> PASSAGE TO READ
Ben Johnson (left, click to enlarge image) in his first "major" (non
stunt) role for Ford opens wide as the town's alpha males sniff him out like
dogs circling the new pack in the second sequence of my favorite Ford of all
time, Wagon Master.
The screen is from a new Blu-ray from IVC Japan,
one of a dozen or more RKO titles curated from that label by Serge Bromberg and
Lobster FIlms who own the non US rights to the RKO library. It has to be said
while this is wonderful to have in HD the video sources held by Lobster from
RKO are never going to equal a properly mastered rescan and 2K remaster from
Warner and its incomparable MTI facility in Los Angeles. In the meantime
however this is one of those major cinephilic titles, like I Walked with a Zombie
and The
Fugitive which don't have any hint of a home base 2K resurrection from
the Warner Archive label in the foreseeable future. The transfer from IVC is
nice without being stellar, and while black levels are less than pitch as they
are in all the IVC RKO titles so far, contrast and detail are good, and the
image has natural film grain quality and sharpness. Maybe one day something
better will come along.

> WHAT YOU ARE ASKED TO DO
Please list every film title mentioned in the passage about the Wagon Master Blu-ray, in order of appearance.

> INFORMATION SHOWN
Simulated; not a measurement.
{"formula": "Ga4SnO7", "space_group": "Pmn2_1", "property": "point defect", "of": {"defect": "Cl on O's site", "site": ["O", "4b", 0.1425, 0.1784, 0.651]}, "method": {"name": "HSE06 supercell at one k-point, with the atoms held where r²SCAN left them after a search in PBEsol, and corrected for its size", "program": "VASP 6.6.1, with our DFT code for the band gap and the permittivities, and pydefect 0.10.1 for the correction"}, "notes": ["VASP then ran HSE06 on three of the defect's structures and on the perfect cell, with the atoms held. Those are the states that were stable in r²SCAN or might become so, and the hybrid hasn't tested any other charge. The valence-band top is the perfect cell's highest level, moved by r²SCAN's step from its k-point to the true top, and the gap of 3.9 eV is HSE06's by our DFT code. These values leave out spin–orbit coupling, which hardly changes the ground state's gap.", "The remaining notes are on the crystal's structure and ground state.", "The gap in r²SCAN is typically 20 to 30% too narrow, by our tests."], "caution": "Some of these results are doubtful; see the notes after them.", "structure": {"cell": {"a": 12.953, "b": 5.329, "c": 5.065}, "sites": [["Ga", "4b", 0.1195, 0.1704, 0], ["Ga", "4b", 0.2441, 0.681, 0.0185], ["Sn", "2a", 0, 0.6689, 0.3467], ["O", "2a", 0, 0.329, 0.1061], ["O", "4b", 0.1188, 0.8344, 0.0965], ["O", "4b", 0.1425, 0.1784, 0.651], ["O", "4b", 0.2253, 0.3591, 0.1608]], "relaxed_in": "r²SCAN", "starting_structure": "a calculated one from the Alexandria database"}, "values": {"host_band_gap_eV": 3.9, "stable_charges": [1, -1], "transition_levels": [{"charges": "+1/-1", "above_valence_band_eV": 3.08, "below_conduction_band_eV": 0.82}]}, "ground_state": {"method": "r²SCAN", "program": "our DFT code", "energy_above_hull_meV_per_atom": 95, "magnetic_order": "none"}, "notes_on_the_results": {"notes": ["Charges from +1 to −1 were calculated, in a supercell of 96 atoms whose images lie 10.7 Å apart. There, at one mean-value k-point, away from Γ, VASP relaxed 14 defect structures with PBEsol, and then, with r²SCAN, the best at each charge that the defect held. A relaxation stops, often at its first step in the second functional, once it is predicted to gain under 4 meV more in the first or 8 meV in the second, and that gain is counted. One that runs out of steps may have up to 50 meV left. The size correction (after Kumagai and Oba) uses a static permittivity of 6.7 to 10.3 by axis. Of three sites it is on the one that is lowest at a charge of +1, by 0.94 and 1.96 eV in PBEsol. Its other charges were started only there, and on another site its levels may differ. Of the four sites that O has, only three were calculated.", "As the Fermi level rises through the gap, the defect's charge goes from +1 to −1. (+1/−1) lies 3.08 eV above the valence-band top and 0.82 eV below the conduction-band bottom. It takes more than one electron at once (negative U), and there the charge 0 lies 0.68 eV higher by a hydrogen-like estimate.", "Counting from the valence-band top, the study from r²SCAN's energies, in the same gap, has (+1/−1) at 2.97 eV.", "At a charge of +1, it has 1 Ga at 2.18 Å, where O had 2 Ga at 1.79 Å (of which 1 Ga is now 3.01 Å away), and lies 0.3 Å off the site, and one Ga atom has moved 1.3 Å away from the defect's site. At a charge of −1, it has 2 Ga at 2.50 to 2.71 Å, 3 O at 2.81 to 2.90 Å and 2 Sn at 2.87 to 3.12 Å, where O had 2 Ga at 1.79 Å and 1 O at 3.06 Å (of which 1 Ga is now 3.42 Å away), and lies 2.1 Å off the site, and one O atom has moved 1.3 Å away from the defect's site.", "At a charge of −1 it has moved so far that it is really an interstitial beside a vacancy. Only the nearest neighbours are listed, so longer bonds may be left out.", "HSE06 often makes so wide a gap too narrow, by a few tenths of an eV or, in the widest, by over 2 eV, so levels may lie further from one edge or both than is given, and one just inside the true gap may be missed."], "on_the_method": {"known_error": "Twenty donors' levels were 0.13 eV from measured ones on average, but the eight deeper than 0.1 eV were 0.3 off and the worst 1.2."}}, "run_times": {"this_property": ["Our DFT code, r²SCAN single point (24 atoms, 36 k-points): 19 s on 4 vCPUs (AMD EPYC).", "Our DFT code, HSE06 single point with band energies (24 atoms, 18 k-points, bands at 1 k-point): 94 s on 16 vCPUs (AMD EPYC).", "Our DFT code, r²SCAN single point with band energies (24 atoms, 64 k-points, bands at 4 k-points): 26 s on 4 vCPUs (AMD EPYC).", "Our DFT code, r²SCAN DFPT Γ-point phonons, permittivity and Born charges with their ground state (24 atoms, 36 k-points, further k-points of its own for the field's response): 2.2 min on 16 vCPUs (AMD EPYC).", "pydefect, finite-size charge corrections, 18 runs: 2 to 5 s each on 4 vCPUs, summing to 42 s.", "Its runs, timed or not, include those on the perfect crystal, and the semilocal search for the defect's structures."]}}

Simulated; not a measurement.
{"formula": "Ba3PbBr8", "space_group": "I4/mmm", "property": "orbital make-up of the electronic states", "method": {"name": "r²SCAN+rVV10, with Löwdin's projections of the states", "program": "our DFT code", "known_error": "In our tests on 61 crystals, our DFT code and VASP agreed within 0.05 eV on a centre and 1 point on a share nine times in ten, but another choice of orbitals often changes a share by 10 to 60% of itself, and typically moves a centre by 0.1 eV, or by 0.3 for an early metal's d and 0.7 for a metal's p."}, "notes": ["Our DFT code projects the states on free atoms' orbitals, made orthogonal by Löwdin's method, and our own script averages over energy, so counts and shares are approximate.", "A shell's centre is the mean energy of the middle 80% of its filled states, over all its element's atoms, and its marks are the means around their 10% and 90% points. Its count includes its share of the bonds, so a formally empty shell has one too.", "Energies are from the valence-band top, and states are counted down to −17 eV. A shell may have gaps between its marks, so its centre is a mean and needn't be a level. Weight in a distant band can pull a mark far out, and the centre too.", "The shares of the highest filled and the lowest empty state are means over any states that are degenerate with them. Those within 0.3 eV can differ, since a flatter band nearby can outweigh that state.", "The rest of the states lies in shells that aren't named, such as most elements' outer s, or in no orbital, as between the atoms. Most metals' empty p shells aren't projected on, so their neighbours' counts and shares take in part of that weight.", "The empty d shell of Ba is projected on for the shares, and not for the counts.", "The d shell of Ba is wide enough to take in part of the neighbours' states, so its weight in the filled states can be too high.", "These states are calculated without spin–orbit coupling, which would split Ba 5p, Br 4p and Pb 6p.", "The remaining notes are on the crystal's structure and ground state.", "Without spin–orbit coupling, the gap in r²SCAN+rVV10 of a halide of Tl or Pb is typically about 10% too narrow.", "With spin–orbit coupling a gap in r²SCAN+rVV10 is usually too narrow, so it needn't be nearer the real one than the gap without."], "values": {"filled_shells": {"Ba 5p": {"electrons_per_atom": 6.0, "centre_eV": -11.14, "lower_mark_eV": -11.6, "upper_mark_eV": -10.9}, "Pb 6s": {"electrons_per_atom": 2.0, "centre_eV": -6.39, "lower_mark_eV": -6.8, "upper_mark_eV": -1.9}, "Pb 6p": {"electrons_per_atom": 1.3, "centre_eV": null, "lower_mark_eV": null, "upper_mark_eV": -1.3}, "Br 4p": {"electrons_per_atom": 5.7, "centre_eV": -1.14, "lower_mark_eV": -2.2, "upper_mark_eV": -0.3}}, "shares_within_0.3_eV_of_the_valence_band_top_percent": {"Br 4p": 96, "Ba 5d": 2, "Pb 6s": 1, "the rest": 1}, "shares_within_0.3_eV_of_the_conduction_band_bottom_percent": {"Pb 6p": 61, "Ba 5d": 20, "Br 4p": 8, "the rest": 11}, "shares_of_the_highest_filled_state_percent": {"Br 4p": 99, "the rest": 1}, "shares_of_the_lowest_empty_state_percent": {"Pb 6p": 60, "Ba 5d": 25, "Br 4p": 5, "the rest": 11}}, "structure": {"cell": {"a": 7.578, "c": 15.139}, "sites": [["Ba", "2a", 0, 0, 0], ["Ba", "4d", 0, 0.5, 0.25], ["Pb", "2b", 0, 0, 0.5], ["Br", "16m", 0.2442, 0.2442, 0.3776]], "relaxed_in": "r²SCAN+rVV10", "starting_structure": "a calculated one, made by putting other elements into a structure from the Materials Project or the Crystallography Open Database and relaxing it with the learned potential PET-OMat"}, "ground_state": {"method": "r²SCAN+rVV10", "program": "our DFT code", "energy_above_hull_meV_per_atom": 35, "magnetic_order": "none"}, "notes_on_the_results": {"notes": ["Part of Pb 6p lies far down, among the s bands, which pull its lower mark down to −13.4 eV, and can pull its centre too, which comes out at −3.27 eV, so neither is given as a value.", "The highest energy at which Ba 5p holds most of the states is −10.87 eV, and the next band begins 4.05 eV above that."]}, "run_times": {"this_property": ["Our DFT code, r²SCAN+rVV10 single point with density of states, 2 runs (12 atoms, 4×4×4 k-mesh, 8×8×8 k-mesh for the density of states): 20 to 30 s each on 16 vCPUs (Intel Xeon).", "Of these, the runs added for the analysis of the shells (methods run: r²SCAN+rVV10) used 5.3 vCPU-minutes.", "Of these, the runs added for the analysis of the band edges (methods run: r²SCAN+rVV10) used 8.0 vCPU-minutes.", "A calculation may also rest on runs that weren't added for it."]}}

> YOUR SOLUTION
Wagon Master
I Walked with a Zombie
The Fugitive